Welcome to the Profit of Education website. Continuing the conversation begun in the book Profit of Education, we discuss the latest economic evidence on education reform.

How much time spent teaching?

A couple of weeks back I wrote about international comparisons of the number of hours that teachers spend actually teaching. The numbers I presented showed that American teachers put in more hours than their counterparts. So I was surprised to see an NCTQ report linking to a study don’t teach all that many more hours.

“The Mismeasure of Teaching Time,” by Samuel Abrams, takes an extraordinarily detailed look at how OECD data on teacher hours is collected in the United States and how the collection method differs from that used in comparison countries. Abrams makes a convincing case that most of the apparent difference is due the difference in data collection–it mostly ain’t real.

Here’s a little graph showing in percentage terms how many more hours U.S. teachers (lower secondary) are actually teaching. The left bar is the standard OECD number that Abrams provides and the middle bar is Abrams’ corrected estimate.

Abrams comparison

Basically, Abrams finds that the “myth number” that American teachers spend 65 percent more time teaching than do their counterparts should really only be 14 percent.

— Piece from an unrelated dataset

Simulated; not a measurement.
{"formula": "Ba2As2S5", "space_group": "Pca2_1", "property": "surface energy and band edges", "of": {"face": "(2 1 0)", "termination": "Ba (out of Ba4S2), with S at 0.55 Å, S (out of AsS3) at 0.80 Å, half a plane of S at 0.98 Å, AsS2 (out of AsS3) at 1.13 Å, AsS2 at 1.69 Å, Ba3S2 (out of Ba4S2) at 1.87 Å and As at 2.25 Å beneath it as cut"}, "method": {"name": "r²SCAN+rVV10 on a slab, with HSE06 for the band edges that are marked so", "program": "dft", "known_error": "In our tests on ten faces, ionisation energies were on average 0.4 eV off in HSE06 and 0.8 in r²SCAN, and up to 1.1 and 1.7 too low (MgO), and seven faces' affinities 0.3 and 0.4 eV off on average, and up to 0.9 and 1.2; the surface energy is untested."}, "notes": ["The cut isn't flat, but goes round some atoms.", "The slab is bare and stoichiometric. A learned potential (PET-OMat) chose its cut and starting positions, from which r²SCAN+rVV10 relaxed it, with its middle held. A reconstruction may have been missed.", "The remaining notes are on the crystal's structure and ground state.", "The gap in r²SCAN+rVV10 is typically 20 to 30% too narrow, by our tests."], "values": {"surface_energy_J_per_m2": 0.47, "ionisation_energy_eV": 4.75, "electron_affinity_eV": 3.23, "ionisation_energy_hse06_eV": 4.99, "electron_affinity_hse06_eV": 2.98, "gap_at_face_eV": 1.52, "tensile_surface_stress_averaged_over_directions_N_per_m": 0.1, "outer_atoms_move_out_from_slab_middle_A": {"Ba": -0.23}}, "structure": {"cell": {"a": 17.268, "b": 9.254, "c": 11.926}, "sites": [["Ba", "4a", 0.0734, 0.0032, 0], ["Ba", "4a", 0.0751, 0.5061, 0.0117], ["Ba", "4a", 0.1756, 0.5007, 0.346], ["Ba", "4a", 0.1777, 0.9878, 0.3533], ["As", "4a", 0.0062, 0.7211, 0.274], ["As", "4a", 0.1269, 0.1415, 0.66], ["As", "4a", 0.13, 0.7728, 0.7016], ["As", "4a", 0.2403, 0.2731, 0.0832], ["S", "4a", 0.0042, 0.5171, 0.7626], ["S", "4a", 0.0385, 0.9518, 0.7289], ["S", "4a", 0.052, 0.7482, 0.4505], ["S", "4a", 0.0734, 0.2093, 0.4968], ["S", "4a", 0.1168, 0.7615, 0.1789], ["S", "4a", 0.1317, 0.2359, 0.1785], ["S", "4a", 0.1811, 0.7553, 0.8738], ["S", "4a", 0.1968, 0.2462, 0.9045], ["S", "4a", 0.2124, 0.9464, 0.6192], ["S", "4a", 0.2427, 0.508, 0.5968]], "relaxed_in": "r²SCAN+rVV10", "starting_structure": "a measured one from the Crystallography Open Database", "slab": {"atoms": 216, "thickness_A": 18.9, "surface_cell": {"a": 11.93, "b": 25.31, "gamma": 90.0}}}, "ground_state": {"method": "r²SCAN+rVV10", "program": "dft", "energy_above_hull_meV_per_atom": 0, "magnetic_order": "none"}, "notes_on_the_results": {"notes": ["The cut breaks 11.9 Ba–S (3.13 to 3.68 Å) bonds per nm², besides 1.3 Ba–S (4.06 Å) contacts, for the two new faces together.", "Another cut of this face gives 0.54 J/m²."]}, "run_times": {"this_property": ["The learned potential PET-OMat, first guess at the structure, which DFT may not use (72 atoms): 16 s on 4 vCPUs (AMD EPYC).", "The learned potential PET-OMat, screening and relaxations of candidate slabs, 7 runs: from 8 s (at most 128 atoms) to 12 min (at most 200 atoms, 10 faces) on 16 vCPUs (AMD EPYC), summing to 21 min.", "r²SCAN+rVV10 relaxation in a fixed cell, 8 runs (cell with vacuum): from 1.8 min (72 atoms, 4 k-points, 8 steps) to 6.8 min (216 atoms, 2 k-points, 7 steps) on 16 vCPUs (Intel Xeon), summing to 35 min.", "r²SCAN+rVV10 single point, 20 runs: from 21 s (72 atoms, 9 k-points) to 6.4 min (216 atoms, 3 k-points, cell with vacuum) on 16 vCPUs, summing to 51 min.", "r²SCAN+rVV10 single point (216 atoms, 18 k-points, cell with vacuum): 18 min on 32 vCPUs (Intel Xeon).", "r²SCAN+rVV10 single point with band energies, 6 runs: from 27 s (72 atoms, 4 k-points, bands at 1 k-point) to 23 min (216 atoms, 2 k-points, bands at 9 k-points, cell with vacuum) on 16 vCPUs (Intel Xeon), summing to 60 min.", "HSE06 single point with band energies (72 atoms, 4 k-points, bands at 3 k-points): 2.7 min on 32 vCPUs (AMD EPYC).", "HSE06 single point, 4 runs (cell with vacuum): from 6.0 min (72 atoms, 4 k-points) to 15 min (144 atoms, 2 k-points) on 16 vCPUs (Intel Xeon), summing to 43 min.", "Together these used 67 vCPU-hours.", "These runs were for 7 cuts of its faces together."]}}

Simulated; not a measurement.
{"formula": "TlIrTeO6", "space_group": "Imma", "property": "altermagnetism and spin splitting", "method": {"name": "r²SCAN", "program": "dft", "known_error": "Its classing of a given order agreed with a second analysis for all 137 antiferromagnets in our tests, and r²SCAN overstated the largest splitting by 40% in the one metal that we set against photoemission (Yang et al., arXiv:2405.12575)."}, "notes": ["These values belong to the calculated collinear order, which may well not be the real one, and another order would have others.", "The remaining notes are on the crystal's structure and ground state.", "The ground state's two gaps alone don't show whether spin–orbit coupling has inverted the bands.", "The magnetic orders were compared without spin–orbit coupling, which is strong on Ir, and can change which is lowest.", "r²SCAN can choose the wrong magnetic order, or give one to a crystal that really has none."], "caution": "The crystal's structure or ground state is in some doubt; see the notes after the results.", "structure": {"cell": {"a": 7.044, "b": 7.229, "c": 10.071}, "sites": [["Tl", "4e", 0, 0.25, 0.6204], ["Ir", "4c", 0.25, 0.25, 0.25], ["Te", "4a", 0, 0, 0], ["O", "4e", 0, 0.25, 0.3203], ["O", "4e", 0, 0.25, 0.9299], ["O", "16j", 0.2002, 0.0469, 0.1251]], "relaxed_in": "r²SCAN", "starting_structure": "a calculated one from the Alexandria database"}, "values": {"is_altermagnet": true, "largest_spin_moment_within_a_sphere_μB": 0.67, "wave_type": "d", "mean_splitting_in_the_top_1_eV_of_filled_states_eV": 0.046, "mean_splitting_in_the_bottom_1_eV_of_empty_states_eV": 0.072, "largest_splitting_in_those_filled_states_eV": 0.366, "is_clearly_below_other_sorts_of_order": false, "best_other_order_less_best_altermagnet_meV_per_magnetic_atom": 0.4}, "ground_state": {"method": "r²SCAN", "program": "dft", "energy_above_hull_meV_per_atom": 44, "magnetic_order": "antiferromagnetic"}, "notes_on_the_results": {"notes": ["In the calculated order, spins are opposed in all of the Ir–Ir pairs at 3.52 Å. The real crystal's pattern can be another.", "It is an altermagnet, of d-wave type. No translation or inversion takes one spin's atoms to the other's, but a twofold rotation does. So the two spins' bands are split, with a sign that changes across two surfaces through Γ. Of the orders that were searched, the best that isn't an altermagnet lies 1.2 meV per Ir higher. That compares the best order of each sort on the structure and k-points of the search's rougher runs, and so leaves out what each gains by relaxing. An order that alternates from cell to cell is no altermagnet. For each of the 4 distinct ways to double the cell, the one that is most like this order was also run, with no atom moved from this order's own relaxed structure. The lowest of those, which alternates across the (011) planes, lies within 1 meV per Ir of it, which is too close to rank. The energy that is given for the best other order counts the lowest of the doubled cells too.", "The splittings leave out spin–orbit coupling, and are between each band and the same band of the other spin at its k-point. A mean splitting is over a mesh of 251 k-points that is skewed to keep off the planes where symmetry allows no splitting. The largest splitting found in the top 1 eV of the filled states is 0.37 eV, between −0.85 and −0.48 eV from the valence top, at the zone-boundary point k = (0.5, 0, 0.5). Bands are paired in order of energy, which understates a splitting where they cross. Here k is in the reciprocal axes of the conventional cell. Spin–orbit coupling can quench or turn the moments of Ir, so the real order is unsure.", "The remaining notes are on the crystal's structure and ground state.", "Without a U, the gap in r²SCAN of a compound with moments on an open d shell can be several times too narrow."]}, "run_times": {"this_property": ["r²SCAN single point with band energies (18 atoms, 144 k-points, bands at 125 k-points, spin-polarised): 36 s on 16 vCPUs (Intel Xeon).", "r²SCAN single point, 5 runs (spin-polarised): from 17 s (18 atoms, 4×4×4 k-mesh) to 35 s (36 atoms, 32 k-points) on 16 vCPUs (Intel Xeon), summing to 2.0 min.", "Together these used 42 vCPU-minutes."]}}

The thing is, the numbers I reported from TALIS (right bar) use a completely different survey technique than do the “myth numbers.” So nearly as I can tell, TALIS data aren’t subject to any of the problems that Abrams finds. (Abrams also points out that TALIS numbers are likely to be better, although still imperfect.) My guess is that the truth is somewhere between the myth and the Abrams’ findings.

I have a suspicion that arguments about the number of hours spent teaching is less about setting policy than it is about being “pro-teacher” or “anti-teacher.” While it’s obviously better to get these sort of facts right, comparisons of the hours spent teaching strike me as far less important than comparisons of pay.

Abrams sums it up nicely:

This myth has precluded legitimate comparative analysis of staffing practices….Finally, this myth has overshadowed the critical issue of inferior pay of U.S. teachers in comparison to that of their OECD counterparts.